Within a radius of about 10 Kms we have 5 small 'artisan' bakers; one of which is exceptional. This loaf is simply called a gros pain, it weighs 1 kg 700 gms, tastes fantastic, and lasts us a week.
This type of bread goes through several stages. When freshly baked it is usually eaten in its 'natural' state, with paté and cheese, or buttered and eaten with fruit conserves. Mid week it is toasted for a variety of breakfast dishes. And towards the end of the week (when it hardens slightly) a few slices are often used for making our local garlic soup; tourin.
The older I get, the more I appreciate the simple things of life. Even driving a 20 Km round trip to buy something as mundane as a loaf of bread has become an essential ritual. I also continue ye olde superstitious tradition of drawing a cross underneath the loaf, before letting the knife cut its first slice.

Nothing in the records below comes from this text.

Relaxed structures: Hf2W2N5

Films of Hf2W2N5 with (010) faces were cut to different thicknesses. Each has the bulk's composition, and bare surfaces. Indices refer to the conventional cell of the ordered crystal (C2/m). On the tetragonal axes of the simpler crystal in which Hf and W aren't told apart, (010) is of the type {001}. The in-plane lattice was held at the bulk's, and all atoms relaxed.

Hf2W2N5 (C2/m), relaxed in PBEsol (Quantum ESPRESSO):
{"group": "C2/m", "cell": {"a": 9.619, "b": 4.256, "c": 6.811, "beta": 133.72}, "sites": [["Hf", "4i", 0.2091, 0, 0.6109], ["N", "2b", 0, 0.5, 0], ["N", "4i", 0.0909, 0, 0.7965], ["N", "4i", 0.1748, 0.5, 0.5766], ["W", "4i", 0.1094, 0.5, 0.8339]]}

The (010) surface of Hf2W2N5 (C2/m), 4.3 Å film, relaxed in PBEsol (Quantum ESPRESSO):
18
Lattice="6.9534 0.0008 0 -0.1604 6.8092 0 0 0 15.1271" pbc="T T F"
N 0 0 6.336
N 2.771 1.359 6.386
N 4.022 5.451 6.386
Hf 4.88 0.749 6.497
Hf 1.913 6.061 6.497
N 5.721 2.765 6.593
N 1.072 4.045 6.593
W 0.764 1.927 6.727
W 6.029 4.883 6.727
W 2.633 1.478 8.4
W 4.16 5.332 8.4
N 4.629 0.641 8.534
N 2.164 6.169 8.534
Hf 5.47 2.657 8.631
Hf 1.323 4.153 8.631
N 0.625 2.046 8.741
N 6.168 4.764 8.741
N 3.396 3.405 8.791

The (010) surface of Hf2W2N5 (C2/m), 6.4 Å film, relaxed in PBEsol (Quantum ESPRESSO):
27
Lattice="6.9534 0.0008 0 -0.1604 6.8092 0 0 0 17.2542" pbc="T T F"
N 0 0 6.311
N 2.747 1.315 6.486
N 5.742 2.771 6.462
N 1.051 4.039 6.462
N 4.046 5.495 6.486
Hf 4.872 0.776 6.55
Hf 1.921 6.034 6.55
W 0.716 1.901 6.712
W 6.077 4.909 6.712
N 4.72 0.703 8.627
W 2.729 1.519 8.627
N 0.599 1.899 8.627
Hf 5.405 2.821 8.627
N 3.396 3.405 8.627
Hf 1.388 3.989 8.627
N 6.194 4.911 8.627
W 4.064 5.291 8.627
N 2.073 6.107 8.627
W 0.716 1.901 10.542
W 6.077 4.909 10.542
Hf 4.872 0.776 10.704
Hf 1.921 6.034 10.704
N 2.747 1.315 10.768
N 5.742 2.771 10.792
N 1.051 4.039 10.792
N 4.046 5.495 10.768
N 0 0 10.944

The (010) surface of Hf2W2N5 (C2/m), 8.5 Å film, relaxed in PBEsol (Quantum ESPRESSO):
36
Lattice="6.9534 0.0008 0 -0.1604 6.8092 0 0 0 19.3813" pbc="T T F"
N 0 0 6.342
N 2.749 1.331 6.378
N 4.044 5.479 6.378
Hf 4.848 0.804 6.486
N 5.739 2.785 6.519
N 1.054 4.025 6.519
Hf 1.945 6.006 6.486
W 0.778 1.917 6.726
W 6.015 4.893 6.726
N 4.687 0.685 8.523
W 2.682 1.518 8.48
N 3.396 3.405 8.535
W 4.111 5.292 8.48
N 2.106 6.125 8.523
N 0.582 1.988 8.706
Hf 5.42 2.764 8.668
Hf 1.373 4.046 8.668
N 6.211 4.822 8.706
Hf 4.93 0.642 10.713
N 2.814 1.417 10.676
N 3.979 5.393 10.676
Hf 1.863 6.168 10.713
N 0 0 10.846
W 0.715 1.887 10.902
N 5.663 2.721 10.858
N 1.13 4.089 10.858
W 6.078 4.923 10.902
W 2.619 1.488 12.655
W 4.174 5.322 12.655
N 4.611 0.621 12.862
Hf 5.502 2.602 12.896
Hf 1.291 4.208 12.896
N 2.182 6.189 12.862
N 0.648 2.074 13.003
N 3.396 3.405 13.039
N 6.145 4.736 13.003

Relaxed point defects in ZnGeN2 (Pca21)

Each is one defect in a periodic cell, named by the atoms that it adds and removes. Nearby atoms may have rearranged, and its site needn't be the most stable one. Unless it was free, the lattice is the bulk crystal's, which may come from another functional.

Te in place of one N atom (Ge32N63TeZn32, charge -1), loosely relaxed in r2SCAN:
128
Lattice="0 6.4331 -10.3697 0 6.4331 10.3697 10.8699 6.4331 0" pbc="T T T"
N 4.86 8.759 -8.491
N 7.578 10.548 -8.474
N 2.328 7.079 -8.402
N 10.429 12.17 -8.341
Zn 6.766 8.842 -7.766
Zn 9.485 10.462 -7.773
N 1.357 5.468 -5.918
N 4.16 7.273 -5.908
Te 1.266 8.899 -5.864
N 6.794 11.993 -5.91
N 9.379 13.732 -5.928
N 6.913 8.942 -5.743
N 4.275 10.397 -5.738
N 9.63 10.365 -5.746
Ge 0.543 3.969 -5.181
Zn 3.233 5.638 -5.179
Zn 6.017 7.219 -5.162
Ge 8.69 8.848 -5.188
Ge 6.031 10.484 -5.164
Zn 8.639 12.034 -5.174
Zn 0.247 6.844 -5.063
Ge 3.549 8.823 -5.088
N 0.586 4.106 -3.31
N 8.738 8.748 -3.319
N 6.039 10.554 -3.294
N 8.726 15.194 -3.308
N 3.163 5.735 -3.161
N 3.372 8.757 -3.239
N 0.552 10.589 -3.18
N 8.596 12.17 -3.16
N 5.885 13.58 -3.166
N 0.419 7.118 -3.115
N 5.895 7.134 -3.149
N 3.164 12.159 -3.146
Ge 1.391 5.625 -2.586
Zn 6.841 8.835 -2.585
Zn 1.4 8.851 -2.633
Zn 9.543 10.466 -2.617
Ge 6.827 12.079 -2.578
Ge 4.114 13.672 -2.598
Ge 9.516 13.68 -2.558
Zn 6.822 15.278 -2.585
Ge 4.134 7.213 -2.547
Zn 4.141 10.488 -2.55
Ge 1.397 12.094 -2.527
Zn 9.513 16.893 -2.529
N 9.511 7.314 -0.75
N 6.808 5.532 -0.704
N 1.371 5.561 -0.734
N 4.108 7.315 -0.691
N 1.386 11.988 -0.672
N 6.806 11.989 -0.717
N 4.116 13.771 -0.733
N 9.516 13.771 -0.698
N 3.997 3.939 -0.596
N 1.255 8.941 -0.583
N 6.686 8.94 -0.569
N 9.39 10.39 -0.602
N 6.695 15.372 -0.559
N 1.254 2.518 -0.546
N 3.979 10.369 -0.542
N 9.404 16.804 -0.526
Ge 2.22 4.066 -0.051
Ge 10.296 8.852 -0.07
Zn 4.931 5.629 0.023
Zn 7.628 7.234 -0.013
Zn 2.207 7.255 -0.016
Ge 4.912 8.845 0.022
Ge 2.193 10.448 0.012
Ge 7.613 10.465 -0.005
Zn 4.921 12.074 0.003
Zn 10.353 12.072 -0.001
Zn 2.245 13.657 -0.047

When we first moved to France, one could still buy the huge 5 Kg round tourte loaves (like the Italian version above). These would feed a large family for a week. Unfortunately these seem to have completely disappeared. Maybe I should ask my man to make one for me in the summer.
Yes, give us this day our daily bread, but make sure mine comes from the tiny bakery in nearby Freyssinet-le-Gelat.